Gopal

Predictable Revenue by Aaron Ross

  • Building a Sales Machine that creates ongoing, predictable revenue takes: Predictable Lead Generation, the most important thing for creating predictable revenue. A Sales Development Team that bridges the chasm between marketing and sales.

  • In high – productivity sales organizations, salespeople do not cause customer acquisition growth they fulfill it.

  • Most salespeople already work enough hours, and trying to get them to work harder is like trying to solve a problem by going faster in the wrong direction. It’s bailing water out of the boat faster rather than fixing the leak. In other words, “working harder” translated usually means: “What we are doing isn’t working, so do more of it!”

  • It’s true that you need great salespeople to close customers, but the better your lead generation is, the less dependent you are on the quality of your salespeople and sales process. Better lead generation = more margin for sales error.

  • Do your executive team and board know how much new (qualified) pipeline the company needs to generate per month? (This is the second most important metric to track, right after closed business.)

  • What are your biggest or most recent failures? What is it about them that you can be grateful for? Can you anticipate how you will benefit by getting through your current challenges? “Failure” is just your judgment of an experience, because there are no failures – just learning opportunities.

  • Making the field salespeople do cold calls means having your highest-cost (per hour) sales resource perform the lowest-value (per hour) activity.

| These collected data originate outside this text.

Relaxed structures from a DFT study of these cases:
- Fe (Im-3m)
- pseudomorphic Fe on bare ZrN(100)

They can include metastable forms and reference structures, such as a clean host or a free molecule. Learned potentials proposed many of the starting structures, and made any amorphous part.

Whole layers (FeN8Zr8, net moment 3.1 μB), relaxed in r2SCAN+rVV10 with the first 4 atoms held:
17
Lattice="2.693 -1.7953 0 1.7953 2.693 0 0 0 38.1" pbc="T T F"
Zr 0 0 2
N 2.244 0.449 2
N 0 0 4.289
Zr 2.244 0.449 4.289
Zr 0 0 6.577
N 2.244 0.449 6.591
N 0 0 8.858
Zr 2.244 0.449 8.88
Zr 0 0 11.16
N 2.244 0.449 11.154
Zr 2.244 0.449 13.424
N 0 0 13.453
Zr 0 0 15.736
N 2.244 0.449 15.77
N 0 0 17.933
Zr 2.244 0.449 18.103
Fe 0 0 19.873

Whole layers (FeN8Zr8, net moment 3.3 μB), relaxed in r2SCAN+rVV10 with the first 4 atoms held:
17
Lattice="2.693 -1.7953 0 1.7953 2.693 0 0 0 38.1" pbc="T T F"
Zr 0 0 2
N 2.244 0.449 2
N 0 0 4.289
Zr 2.244 0.449 4.289
Zr 0 0 6.581
N 2.244 0.449 6.589
N 0 0 8.85
Zr 2.244 0.449 8.883
Zr 0 0 11.141
N 2.244 0.449 11.178
N 0 0 13.422
Zr 2.244 0.449 13.454
Zr 0 0 15.728
N 2.244 0.449 15.787
N 0 0 17.981
Zr 2.244 0.449 18.036
Fe 2.244 0.449 20.943

Whole layers (FeN8Zr8, net moment 3.1 μB), relaxed in r2SCAN+rVV10 with the first 4 atoms held:
17
Lattice="2.693 -1.7953 0 1.7953 2.693 0 0 0 38.1" pbc="T T F"
Zr 0 0 2
N 2.244 0.449 2
N 0 0 4.289
Zr 2.244 0.449 4.289
Zr 0 0 6.584
N 2.244 0.449 6.585
N 0 0 8.859
Zr 2.244 0.449 8.878
Zr 0 0 11.151
N 2.244 0.449 11.168
N 0 0 13.436
Zr 2.244 0.449 13.447
Zr 0 0 15.736
N 2.244 0.449 15.784
N 0 0 17.984
Zr 2.244 0.449 18.078
Fe 1.347 -0.898 20.386

Whole layers (FeN8Zr8, net moment 2.9 μB), relaxed in PBEsol with the first 4 atoms held:
17
Lattice="2.693 -1.7953 0 1.7953 2.693 0 0 0 38.1" pbc="T T F"
Zr 0 0 2
N 2.244 0.449 2
N 0 0 4.289
Zr 2.244 0.449 4.289
Zr 0 0 6.558
N 2.244 0.449 6.565
N 0 0 8.817
Zr 2.244 0.449 8.84
Zr 0 0 11.096
N 2.244 0.449 11.104
N 0 0 13.37
Zr 2.244 0.449 13.358
Zr 0 0 15.641
N 2.244 0.449 15.668
N 0 0 17.833
Zr 2.244 0.449 17.945
Fe 0 0 19.704

Whole layers (FeN8Zr8, net moment 2.9 μB), relaxed in rev-vdW-DF2 with the first 4 atoms held:
17
Lattice="2.693 -1.7953 0 1.7953 2.693 0 0 0 38.1" pbc="T T F"
Zr 0 0 2
N 2.244 0.449 2
N 0 0 4.289
Zr 2.244 0.449 4.289
Zr 0 0 6.581
N 2.244 0.449 6.588
N 0 0 8.86
Zr 2.244 0.449 8.88
Zr 0 0 11.159
N 2.244 0.449 11.164
Zr 2.244 0.449 13.439
N 0 0 13.451
Zr 0 0 15.741
N 2.244 0.449 15.773
N 0 0 17.947
Zr 2.244 0.449 18.081
Fe 0 0 19.86

Whole layers (FeN8Zr8, net moment 2.9 μB), relaxed in RPBE with the first 4 atoms held:
17
Lattice="2.693 -1.7953 0 1.7953 2.693 0 0 0 38.1" pbc="T T F"
Zr 0 0 2
N 2.244 0.449 2
N 0 0 4.289
Zr 2.244 0.449 4.289
Zr 0 0 6.615
N 2.244 0.449 6.621
N 0 0 8.922
Zr 2.244 0.449 8.941
Zr 0 0 11.251
N 2.244 0.449 11.252
N 0 0 13.57
Zr 2.244 0.449 13.555
Zr 0 0 15.891
N 2.244 0.449 15.922
N 0 0 18.121
Zr 2.244 0.449 18.275
Fe 0 0 20.082

Whole layers (Fe2N8Zr8, net moment 5.5 μB), relaxed in r2SCAN+rVV10 with the first 4 atoms held:
18
Lattice="2.693 -1.7953 0 1.7953 2.693 0 0 0 38.1" pbc="T T F"
Zr 0 0 2
N 2.244 0.449 2
N 0 0 4.289
Zr 2.244 0.449 4.289
Zr 0 0 6.579
N 2.244 0.449 6.589
N 0 0 8.863
Zr 2.244 0.449 8.878
Zr 0 0 11.164
N 2.244 0.449 11.153
Zr 2.244 0.449 13.428
N 0 0 13.456
Zr 0 0 15.733
N 2.244 0.449 15.771
N 0 0 17.955
Zr 2.244 0.449 18.084
Fe 0 0 19.948
Fe 2.244 0.449 20.955

Whole layers (Fe2N8Zr8, net moment 5.8 μB), relaxed in r2SCAN+rVV10 with the first 4 atoms held:
18
Lattice="2.693 -1.7953 0 1.7953 2.693 0 0 0 38.1" pbc="T T F"
Zr 0 0 2
N 2.244 0.449 2
N 0 0 4.289
Zr 2.244 0.449 4.289
Zr 0 0 6.583
N 2.244 0.449 6.587
N 0 0 8.854
Zr 2.244 0.449 8.88
Zr 0 0 11.144
N 2.244 0.449 11.174
N 0 0 13.428
Zr 2.244 0.449 13.455
Zr 0 0 15.725
N 2.244 0.449 15.776
N 0 0 17.992
Zr 2.244 0.449 18.041
Fe 1.346 -0.898 20.372
Fe 0.898 1.347 21.264

Whole layers (Fe2N8Zr8, net moment 5.2 μB), relaxed in PBEsol with the first 4 atoms held:
18
Lattice="2.693 -1.7953 0 1.7953 2.693 0 0 0 38.1" pbc="T T F"
Zr 0 0 2
N 2.244 0.449 2
N 0 0 4.289
Zr 2.244 0.449 4.289
Zr 0 0 6.56
N 2.244 0.449 6.564
N 0 0 8.821
Zr 2.244 0.449 8.838
Zr 0 0 11.101
N 2.244 0.449 11.1
N 0 0 13.375
Zr 2.244 0.449 13.357
Zr 0 0 15.638
N 2.244 0.449 15.672
N 0 0 17.852
Zr 2.244 0.449 17.948
Fe 0 0 19.782
Fe 2.244 0.449 20.763

Whole layers (Fe2N8Zr8, net moment 5.2 μB), relaxed in rev-vdW-DF2 with the first 4 atoms held:
18
Lattice="2.693 -1.7953 0 1.7953 2.693 0 0 0 38.1" pbc="T T F"
Zr 0 0 2
N 2.244 0.449 2
N 0 0 4.289
Zr 2.244 0.449 4.289
Zr 0 0 6.583
N 2.244 0.449 6.588
N 0 0 8.865
Zr 2.244 0.449 8.879
Zr 0 0 11.164
N 2.244 0.449 11.16
Zr 2.244 0.449 13.438
N 0 0 13.455
Zr 0 0 15.737
N 2.244 0.449 15.776
N 0 0 17.965
Zr 2.244 0.449 18.081
Fe 0 0 19.93
Fe 2.244 0.449 20.93

Whole layers (Fe2N8Zr8, net moment 5.3 μB), relaxed in RPBE with the first 4 atoms held:
18
Lattice="2.693 -1.7953 0 1.7953 2.693 0 0 0 38.1" pbc="T T F"
Zr 0 0 2
N 2.244 0.449 2
N 0 0 4.289
Zr 2.244 0.449 4.289
Zr 0 0 6.617
N 2.244 0.449 6.62
N 0 0 8.927
Zr 2.244 0.449 8.939
N 2.244 0.449 11.248
Zr 0 0 11.255
N 0 0 13.574
Zr 2.244 0.449 13.554
Zr 0 0 15.883
N 2.244 0.449 15.926
N 0 0 18.134
Zr 2.244 0.449 18.268
Fe 0 0 20.143
Fe 2.244 0.449 21.198

Whole layers (Fe3N8Zr8, net moment 8.5 μB), relaxed in r2SCAN+rVV10 with the first 4 atoms held:
19
Lattice="2.693 -1.7953 0 1.7953 2.693 0 0 0 38.1" pbc="T T F"
Zr 0 0 2
N 2.244 0.449 2
N 0 0 4.289
Zr 2.244 0.449 4.289
Zr 0 0 6.58
N 2.244 0.449 6.588
N 0 0 8.862
Zr 2.244 0.449 8.877
Zr 0 0 11.164
N 2.244 0.449 11.153
Zr 2.244 0.449 13.427
N 0 0 13.458
Zr 0 0 15.738
N 2.244 0.449 15.772
N 0 0 17.941
Zr 2.244 0.449 18.107
Fe 0 0 19.92
Fe 2.245 0.448 21.146
Fe 0.001 -0.001 22.306

Whole layers (Fe3N8Zr8, net moment 7.4 μB), relaxed in PBEsol with the first 4 atoms held:
19
Lattice="2.693 -1.7953 0 1.7953 2.693 0 0 0 38.1" pbc="T T F"
Zr 0 0 2
N 2.244 0.449 2
N 0 0 4.289
Zr 2.244 0.449 4.289
Zr 0 0 6.559
N 2.244 0.449 6.564
N 0 0 8.821
Zr 2.244 0.449 8.837
Zr 0 0 11.101
N 2.244 0.449 11.097
N 0 0 13.375
Zr 2.244 0.449 13.352
Zr 0 0 15.637
N 2.244 0.449 15.677
N 0 0 17.828
Zr 2.244 0.449 17.961
Fe 0 0 19.743
Fe 2.244 0.449 20.949
Fe 0 0 22.002

Whole layers (Fe3N8Zr8, net moment 7.5 μB), relaxed in rev-vdW-DF2 with the first 4 atoms held:
19
Lattice="2.693 -1.7953 0 1.7953 2.693 0 0 0 38.1" pbc="T T F"
Zr 0 0 2
N 2.244 0.449 2
N 0 0 4.289
Zr 2.244 0.449 4.289
N 2.243 0.447 6.587
Zr 1.794 2.691 6.582
Zr 2.242 0.446 8.878
N 1.793 2.69 8.865
N 2.241 0.445 11.157
Zr 1.793 2.689 11.165
Zr 2.241 0.443 13.433
N 1.792 2.688 13.457
Zr 1.791 2.687 15.736
N 2.24 0.443 15.781
N 1.791 2.687 17.943
Zr 2.24 0.442 18.098
Fe 1.791 2.687 19.892
Fe 2.24 0.443 21.11
Fe 1.791 2.687 22.192

Whole layers (Fe3N8Zr8, net moment 7.9 μB), relaxed in RPBE with the first 4 atoms held:
19
Lattice="2.693 -1.7953 0 1.7953 2.693 0 0 0 38.1" pbc="T T F"
Zr 0 0 2
N 2.244 0.449 2
N 0 0 4.289
Zr 2.244 0.449 4.289
Zr 0 0 6.616
N 2.244 0.449 6.62
N 0 0 8.929
Zr 2.244 0.449 8.938
N 2.244 0.449 11.246
Zr 0 0 11.258
N 0 0 13.58
Zr 2.244 0.449 13.55
Zr 0 0 15.89
N 2.244 0.449 15.929
N 0 0 18.121
Zr 2.244 0.449 18.292
Fe 0 0 20.116
Fe 2.244 0.448 21.375
Fe 0 0 22.524
Relaxed structures: AgIn3As2S2

One point defect at a time was put into AgIn3As2S2: S vacancy; In vacancy (next to 4 As); In vacancy (next to 2 As and 2 S). The perfect cell has 32 atoms. Its lattice was held, and the atoms relaxed.

AgIn3As2S2 (P-4m2), relaxed in r2SCAN:
{"group": "P-4m2", "cell": {"a": 4.224, "c": 11.898}, "sites": [["Ag", "1a", 0, 0, 0], ["As", "2g", 0, 0.5, 0.3692], ["In", "1d", 0, 0, 0.5], ["In", "2f", 0.5, 0.5, 0.2393], ["S", "2g", 0, 0.5, 0.8778]]}

A neutral S vacancy in AgIn3As2S2 (P-4m2), 32-atom cell, relaxed in r2SCAN:
{"group": "Imm2", "cell": {"a": 8.448, "b": 8.448, "c": 23.796}, "sites": [["Ag", "4c", 0.168, 0, 0.7273], ["Ag", "4c", 0.246, 0, 0.2552], ["As", "2a", 0, 0, 0.428], ["As", "2a", 0, 0, 0.9401], ["As", "2b", 0, 0.5, 0.4351], ["As", "2b", 0, 0.5, 0.9336], ["As", "8e", 0.24, 0.2437, 0.5698], ["In", "4c", 0.2433, 0.5, 0.5052], ["In", "4c", 0.2452, 0, 0.4993], ["In", "4d", 0, 0.231, 0.6445], ["In", "4d", 0, 0.2443, 0.8695], ["In", "4d", 0, 0.2543, 0.1311], ["In", "4d", 0, 0.2592, 0.3642], ["S", "2a", 0, 0, 0.1891], ["S", "2b", 0, 0.5, 0.193], ["S", "2b", 0, 0.5, 0.6937], ["S", "8e", 0.2429, 0.2311, 0.806]]}

A neutral S vacancy in AgIn3As2S2 (P-4m2), 32-atom cell, relaxed in PBEsol:
{"group": "Imm2", "cell": {"a": 8.417, "b": 8.417, "c": 23.482}, "sites": [["Ag", "4c", 0.1696, 0.5, 0.7293], ["Ag", "4c", 0.2465, 0.5, 0.254], ["As", "2a", 0, 0, 0.4343], ["As", "2a", 0, 0, 0.9329], ["As", "2b", 0, 0.5, 0.4266], ["As", "2b", 0, 0.5, 0.94], ["As", "8e", 0.2374, 0.2567, 0.5709], ["In", "4c", 0.2424, 0, 0.5059], ["In", "4c", 0.2447, 0.5, 0.4993], ["In", "4d", 0, 0.2402, 0.3623], ["In", "4d", 0, 0.2451, 0.1317], ["In", "4d", 0, 0.2561, 0.8682], ["In", "4d", 0, 0.2739, 0.6482], ["S", "2a", 0, 0, 0.195], ["S", "2a", 0, 0, 0.6957], ["S", "2b", 0, 0.5, 0.1911], ["S", "8e", 0.2419, 0.2681, 0.8029]]}

A neutral In vacancy (next to 4 As) in AgIn3As2S2 (P-4m2), 32-atom cell, relaxed in r2SCAN:
{"group": "I-4m2", "cell": {"a": 8.448, "c": 23.796}, "sites": [["Ag", "2c", 0, 0.5, 0.25], ["Ag", "2d", 0, 0.5, 0.75], ["Ag", "4e", 0, 0, 0.2527], ["As", "8i", 0, 0.2174, 0.9441], ["As", "8i", 0, 0.2539, 0.435], ["In", "2b", 0, 0, 0.5], ["In", "4f", 0, 0.5, 0.5054], ["In", "16j", 0.2384, 0.2474, 0.8729], ["S", "8i", 0, 0.2488, 0.1892], ["S", "8i", 0, 0.2527, 0.6869]]}

A neutral In vacancy (next to 4 As) in AgIn3As2S2 (P-4m2), 32-atom cell, relaxed in PBEsol:
{"group": "I-4m2", "cell": {"a": 8.417, "c": 23.482}, "sites": [["Ag", "2a", 0, 0, 0], ["Ag", "2b", 0, 0, 0.5], ["Ag", "4f", 0, 0.5, 0.0033], ["As", "8i", 0, 0.245, 0.1846], ["As", "8i", 0, 0.2896, 0.6963], ["In", "2c", 0, 0.5, 0.25], ["In", "4e", 0, 0, 0.2564], ["In", "16j", 0.236, 0.2534, 0.6225], ["S", "8i", 0, 0.2464, 0.4382], ["S", "8i", 0, 0.252, 0.9414]]}

A neutral In vacancy (next to 2 As and 2 S) in AgIn3As2S2 (P-4m2), 32-atom cell, relaxed in r2SCAN:
{"group": "Imm2", "cell": {"a": 8.448, "b": 8.448, "c": 23.796}, "sites": [["Ag", "8e", 0.2493, 0.2378, 0.7543], ["As", "4c", 0.2477, 0, 0.5642], ["As", "4c", 0.25, 0.5, 0.565], ["As", "4d", 0, 0.2475, 0.9357], ["As", "4d", 0, 0.282, 0.4259], ["In", "2a", 0, 0, 0.1306], ["In", "2a", 0, 0, 0.3745], ["In", "2a", 0, 0, 0.6313], ["In", "2a", 0, 0, 0.8655], ["In", "2b", 0, 0.5, 0.1297], ["In", "2b", 0, 0.5, 0.6307], ["In", "2b", 0, 0.5, 0.87], ["In", "8e", 0.2371, 0.2513, 0.4968], ["S", "4c", 0.249, 0.5, 0.3143], ["S", "4c", 0.2492, 0, 0.3108], ["S", "4d", 0, 0.2497, 0.6915], ["S", "4d", 0, 0.2505, 0.1902]]}

A neutral In vacancy (next to 2 As and 2 S) in AgIn3As2S2 (P-4m2), 32-atom cell, relaxed in PBEsol:
{"group": "Imm2", "cell": {"a": 8.417, "b": 8.417, "c": 23.482}, "sites": [["Ag", "8e", 0.25, 0.2393, 0.7546], ["As", "4c", 0.2463, 0, 0.5638], ["As", "4c", 0.2494, 0.5, 0.5655], ["As", "4d", 0, 0.2468, 0.9356], ["As", "4d", 0, 0.2918, 0.4222], ["In", "2a", 0, 0, 0.132], ["In", "2a", 0, 0, 0.3752], ["In", "2a", 0, 0, 0.6328], ["In", "2a", 0, 0, 0.8643], ["In", "2b", 0, 0.5, 0.13], ["In", "2b", 0, 0.5, 0.6326], ["In", "2b", 0, 0.5, 0.8694], ["In", "8e", 0.2335, 0.2522, 0.4958], ["S", "4c", 0.2458, 0.5, 0.3135], ["S", "4c", 0.2485, 0, 0.3093], ["S", "4d", 0, 0.2491, 0.6946], ["S", "4d", 0, 0.2516, 0.1925]]}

  • Spend serious time on identifying and clarifying your Ideal Customer Profile. Define what companies are the most similar to the top 5-10% of your customers, defined as the ones likeliest to purchase for the most revenue, and develop focused target lists based on these tight criteria.

  • A rule of thumb is that for every 400 leads per month that require human attention, a company needs one Market Response Representative.

  • CEOs, remember: people follow your example. The more you live in your system, the more your people will use it.

  • The goal of every mass email should be to establish and close a prospect on a next step. That next step should be either one of two things—but NOT both: Who is the best point of contact for …?” (to get a referral); Or... When is the best day/time for a quick discussion around…?” (to set up a conversation with the prospect).

  • Remember, “No” doesn’t matter until you hear it from the CEO or your ideal decision-maker.

  • The Top Six Prospecting Mistakes Reps Make

    • Expecting instant results

    • Writing long emails

    • Going wide, not deep

    • Giving up too quickly at ideal targets

    • Not giving up quickly enough at non-ideal targets

    • Depending on activity metrics rather than a proven process

  • When anyone gets paid to do something, and has managers breathing down their neck, it distorts behavior. Empathy with prospects is lost in the push to “Just close the deal!” Trusting, capable managers can help protect their salespeople from these distorting effects by focusing on doing the right thing; fear-driving managers exacerbate the problem.

  • Hold the hands of your first 50 customers; give them lots of love.

  • What do the billion-dollar companies — Salesforce.com, Facebook, Zappos, and Google — all share? Customer trust. Customer success. Customer happiness. Customer delight.

  • Sales in the “Attraction” world we live in now isn’t about being passive. You can still be as aggressive as ever – except the tone has changed. Rather than being pushy, all about money, and often coming off as fake, it’s about being respectful, purposeful, and adding real value to prospects, even before they become customers. Salespeople should be “pleasantly persistent.”

  • A no-nonsense management model:

    • Choose people carefully

    • Set expectations and vision

    • Remove obstacles

    • Inspire your people

    • Work for your people

    • Improve it next time

  • Marc Benioff came up with a plan to set the company’s vision and align all of its people and teams in the execution of the vision. V2MOM stands for Vision, Values, Methods, Obstacles, and Metrics.

  • As you work through your list of responsibilities and tasks, this is a perfect opportunity to use the 80/20 rule to clear out non-essential tasks. Rather than distributing 100% of the work of the manager, divide the work into two parts:

    • the 20% that is the most important to keep within the team or company, and

    • the 80% that can be eliminated, automated, or outsourced.